Most of us don’t want to die. Most of us go through some impressive mental gymnastics to avoid thinking about our own deaths; about the deaths of those we care about; about the deaths of anyone or anything, really. Yet most of us know, on some level, that we will die; and that nothing anyone can do will change this. This is the great problem with being sentient.

Maybe cryonics and mind-uploading will make gods of us all. I’m not holding my breath, but maybe they will. Still, someday the sun will burn out. Entropy will keep increasing. The universe itself will die. Can we ever escape this? Insufficient data for meaningful answer.

But this all misses the point. The absolute core of childlike wonder about the universe — the living, beating heart of curiosity and awe — is the realization that there’s a whole cosmos of stuff to learn and only the briefest eyeblink of time in which to learn it.

This train of thought sounds morbid to some of you, I’m sure — but the word “morbid” doesn’t mean “death-obsessed” or anything of the sort; it simply means “sick.” What, exactly, is sick about staying at our loved ones’ bedsides as they die? What’s sick about acknowledging that tomorrow, it could be us in that bed? What’s sick about gazing straight-on at the razor’s edge that separates each of us from oblivion, and claiming each breath as a prize?

In ancient Rome, when conquering generals would ride through the city in their celebratory chariots, tradition dictated that a servant would ride by the general’s side, whispering “Memento mori.” You, too, will die.

The ancient Greeks even worshipped a god, Dionysus — who you might recognize as the god of wine, but who was so much more than that. He was said to be present at the moment of birth, and the moment at which an animal was slaughtered; at the moment of the vine’s first bloom, and at the time of the harvest; in wild orgies, and in the hearts of beasts of prey. Dionysus, in other words, was the god of those moments when life and death both remind us of one another — and of their inseparability.

Steve Jobs regularly began his workdays by meditating on the inevitability of his own death. He once said, “Remembering that you are going to die is the best way I know to avoid the trap of thinking you have something to lose. You are already naked. There is no reason not to follow your heart.” This man’s last words, as he struggled for his final breaths, were “OH WOW. OH WOW. OH WOW.”

When I explain these things to some people, they tell me, “If I tried to live every day like that — in full awareness of my own mortality; staring head-on at the inevitability of my own death — I’d be too depressed to do anything.”

My response is, “Have you ever really tried it?” Try it. Try waking up in the morning and meditating honestly on the fact that you could very well die today.
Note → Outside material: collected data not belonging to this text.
Relaxed structures: TaWC2

One point defect at a time was put into TaWC2: Ta vacancy; W-on-Ta antisite. The perfect cell has 32 atoms. Its lattice was held, and the atoms relaxed.

TaWC2 (Pmm2), relaxed in r2SCAN (VASP):
{"group": "Pmm2", "cell": {"a": 2.857, "b": 2.979, "c": 5.159}, "sites": [["C", "1c", 0.5, 0, 0.325], ["C", "1d", 0.5, 0.5, 0.841], ["Ta", "1b", 0, 0.5, 0.4986], ["W", "1a", 0, 0, 0.002]]}

A neutral Ta vacancy in TaWC2 (Pmm2), 32-atom cell, relaxed in r2SCAN (VASP):
{"group": "Fmm2", "cell": {"a": 11.426, "b": 11.916, "c": 10.319}, "sites": [["C", "8d", 0.1259, 0, 0.7073], ["C", "8d", 0.1262, 0, 0.1908], ["C", "16e", 0.1209, 0.2495, 0.2052], ["C", "16e", 0.1261, 0.1239, 0.9593], ["C", "16e", 0.1304, 0.1358, 0.4721], ["Ta", "4a", 0, 0, 0.8758], ["Ta", "8b", 0.25, 0.25, 0.3703], ["Ta", "8c", 0, 0.2457, 0.3815], ["Ta", "8d", 0.2416, 0, 0.3752], ["W", "8c", 0, 0.1219, 0.1203], ["W", "8c", 0, 0.1293, 0.6224], ["W", "16e", 0.2499, 0.1232, 0.125]]}

A neutral Ta vacancy in TaWC2 (Pmm2), 32-atom cell, relaxed in PBEsol (Quantum ESPRESSO):
{"group": "Fmm2", "cell": {"a": 11.382, "b": 11.826, "c": 10.246}, "sites": [["C", "8d", 0.126, 0, 0.1909], ["C", "8d", 0.1262, 0, 0.7076], ["C", "16e", 0.1214, 0.2499, 0.2049], ["C", "16e", 0.1261, 0.1241, 0.9598], ["C", "16e", 0.1294, 0.135, 0.4712], ["Ta", "4a", 0, 0, 0.8757], ["Ta", "8b", 0.25, 0.25, 0.3714], ["Ta", "8c", 0, 0.2457, 0.3801], ["Ta", "8d", 0.2414, 0, 0.3758], ["W", "8c", 0, 0.1224, 0.1212], ["W", "8c", 0, 0.1278, 0.6221], ["W", "16e", 0.2498, 0.1238, 0.1251]]}

A neutral W-on-Ta antisite in TaWC2 (Pmm2), 32-atom cell, relaxed in r2SCAN (VASP):
{"group": "Fmm2", "cell": {"a": 11.426, "b": 11.916, "c": 10.319}, "sites": [["C", "8d", 0.1231, 0, 0.2065], ["C", "8d", 0.1253, 0, 0.7048], ["C", "16e", 0.123, 0.1236, 0.461], ["C", "16e", 0.1246, 0.1251, 0.9628], ["C", "16e", 0.1257, 0.2496, 0.7043], ["Ta", "4a", 0, 0, 0.8764], ["Ta", "8b", 0.25, 0.25, 0.3756], ["Ta", "8c", 0, 0.2485, 0.3751], ["Ta", "8d", 0.2498, 0, 0.3756], ["W", "4a", 0, 0, 0.3758], ["W", "8c", 0, 0.1244, 0.6225], ["W", "8c", 0, 0.1245, 0.1254], ["W", "16e", 0.25, 0.125, 0.1244]]}

A neutral W-on-Ta antisite in TaWC2 (Pmm2), 32-atom cell, relaxed in PBEsol (Quantum ESPRESSO):
{"group": "Fmm2", "cell": {"a": 11.382, "b": 11.826, "c": 10.246}, "sites": [["C", "8d", 0.1232, 0, 0.2066], ["C", "8d", 0.1253, 0, 0.7046], ["C", "16e", 0.1231, 0.1236, 0.4611], ["C", "16e", 0.1246, 0.1251, 0.9628], ["C", "16e", 0.1256, 0.2496, 0.7043], ["Ta", "4a", 0, 0, 0.8761], ["Ta", "8b", 0.25, 0.25, 0.3755], ["Ta", "8c", 0, 0.2488, 0.3751], ["Ta", "8d", 0.2499, 0, 0.3755], ["W", "4a", 0, 0, 0.3758], ["W", "8c", 0, 0.1245, 0.6229], ["W", "8c", 0, 0.1246, 0.1253], ["W", "16e", 0.25, 0.1249, 0.1244]]}

Relaxed crystal structures

BeAl2S4 (I-4), relaxed in r2SCAN:
{"group": "I-4", "cell": {"a": 5.097, "c": 10.309}, "sites": [["Be", "2a", 0, 0, 0], ["Al", "2b", 0, 0, 0.5], ["Al", "2c", 0, 0.5, 0.25], ["S", "8g", 0.2435, 0.2346, 0.1229]]}

LiBe2AlS4 (I-4), relaxed in r2SCAN:
{"group": "I-4", "cell": {"a": 5.136, "c": 10.106}, "sites": [["Li", "2a", 0, 0, 0], ["Be", "2b", 0, 0, 0.5], ["Al", "2c", 0, 0.5, 0.25], ["Be", "2d", 0, 0.5, 0.75], ["S", "8g", 0.2791, 0.2573, 0.1269]]}

LiBe2AlS4 (I-42m), relaxed in r2SCAN:
{"group": "I-42m", "cell": {"a": 5.103, "c": 10.278}, "sites": [["Li", "2a", 0, 0, 0], ["Al", "2b", 0, 0, 0.5], ["Be", "4d", 0, 0.5, 0.25], ["S", "8i", 0.2559, 0.2559, 0.1367]]}

LiBe3AlS5 (C2221), relaxed in r2SCAN:
{"group": "C222_1", "cell": {"a": 25.482, "b": 5.045, "c": 5.042}, "sites": [["Li", "4a", 0.6489, 0, 0], ["Al", "4a", 0.8522, 0, 0], ["Be", "4a", 0.0462, 0, 0], ["Be", "4a", 0.25, 0, 0], ["Be", "4a", 0.4531, 0, 0], ["S", "4b", 0, 0.2547, 0.25], ["S", "8c", 0.0927, 0.7532, 0.2519], ["S", "8c", 0.2038, 0.2442, 0.256]]}

Be7Al2S10 (C2), relaxed in r2SCAN:
{"group": "C2", "cell": {"a": 4.942, "b": 24.966, "c": 4.959, "beta": 90.45}, "sites": [["Al", "2b", 0, 0.5, 0.5], ["Al", "2a", 0, 0.6066, 0], ["Be", "2b", 0, 0.1083, 0.5], ["Be", "2a", 0, 0.2118, 0], ["Be", "2b", 0, 0.7113, 0.5], ["Be", "2b", 0, 0.308, 0.5], ["Be", "2a", 0, 0.8078, 0], ["Be", "2a", 0, 0.4042, 0], ["Be", "2b", 0, 0.9045, 0.5], ["S", "4c", 0.2293, 0.0579, 0.2563], ["S", "4c", 0.2387, 0.1621, 0.7423], ["S", "4c", 0.251, 0.2581, 0.2497], ["S", "4c", 0.251, 0.3544, 0.7508], ["S", "4c", 0.261, 0.4511, 0.2373]]}

LiBe3AlS5 (P1), relaxed in r2SCAN:
{"group": "P1", "cell": {"a": 6.182, "b": 6.212, "c": 5.094, "alpha": 66, "beta": 65.59, "gamma": 80.04}, "sites": [["Li", "1a", 0, 0, 0], ["Al", "1a", 0.5922, 0.2097, 0.5899], ["Be", "1a", 0.1958, 0.4186, 0.199], ["Be", "1a", 0.8022, 0.6071, 0.7948], ["Be", "1a", 0.3912, 0.8027, 0.3898], ["S", "1a", 0.9061, 0.3332, 0.1385], ["S", "1a", 0.4935, 0.5213, 0.7504], ["S", "1a", 0.101, 0.6852, 0.3782], ["S", "1a", 0.6784, 0.8901, 0.9501], ["S", "1a", 0.3032, 0.11, 0.501]]}

Li2AlBS4 (I-4), relaxed in r2SCAN:
{"group": "I-4", "cell": {"a": 5.476, "c": 9.266}, "sites": [["Li", "2a", 0, 0, 0], ["Al", "2b", 0, 0, 0.5], ["Li", "2c", 0, 0.5, 0.25], ["B", "2d", 0, 0.5, 0.75], ["S", "8g", 0.3008, 0.2184, 0.1336]]}

LiBe3AlS5 (P21), relaxed in r2SCAN:
{"group": "P2_1", "cell": {"a": 6.216, "b": 5.859, "c": 9.503, "beta": 109.03}, "sites": [["Li", "2a", 0.7756, 0, 0.2086], ["Al", "2a", 0.5694, 0.0051, 0.7936], ["Be", "2a", 0.1604, 0.0074, 0.0013], ["Be", "2a", 0.3563, -0.005, 0.4032], ["Be", "2a", 0.971, 0.0095, 0.5966], ["S", "2a", 0.1554, 0.3672, 0.0093], ["S", "2a", 0.776, 0.4068, 0.1972], ["S", "2a", 0.3597, 0.3678, 0.4131], ["S", "2a", 0.9421, 0.3664, 0.5773], ["S", "2a", 0.5972, 0.3893, 0.7975]]}

LiBe3AlS5 (Pna21), relaxed in r2SCAN:
{"group": "Pna2_1", "cell": {"a": 6.222, "b": 17.952, "c": 5.858}, "sites": [["Li", "4a", 0.6738, 0.1052, 0], ["Al", "4a", 0.6697, 0.8971, 0.011], ["Be", "4a", 0.1582, -0.0013, 0.0098], ["Be", "4a", 0.1682, 0.2018, -0.006], ["Be", "4a", 0.1624, 0.7982, 0.0173], ["S", "4a", 0.1524, 0.0048, 0.3701], ["S", "4a", 0.6803, 0.1018, 0.4089], ["S", "4a", 0.1606, 0.2066, 0.3705], ["S", "4a", 0.143, 0.7883, 0.3707], ["S", "4a", 0.6958, 0.9023, 0.3937]]}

Try looking at the meat on your plate and recognizing that it came from a living creature; one that gave its life so you could live. See how you feel after a few days of this. See what you find out about yourself. I’m not asking you to take my word for it. I’m asking you to be a scientist and try the experiment.

And as for me:

“Well, I don’t know how many years on this earth I got left. I’m gonna get real weird with it.”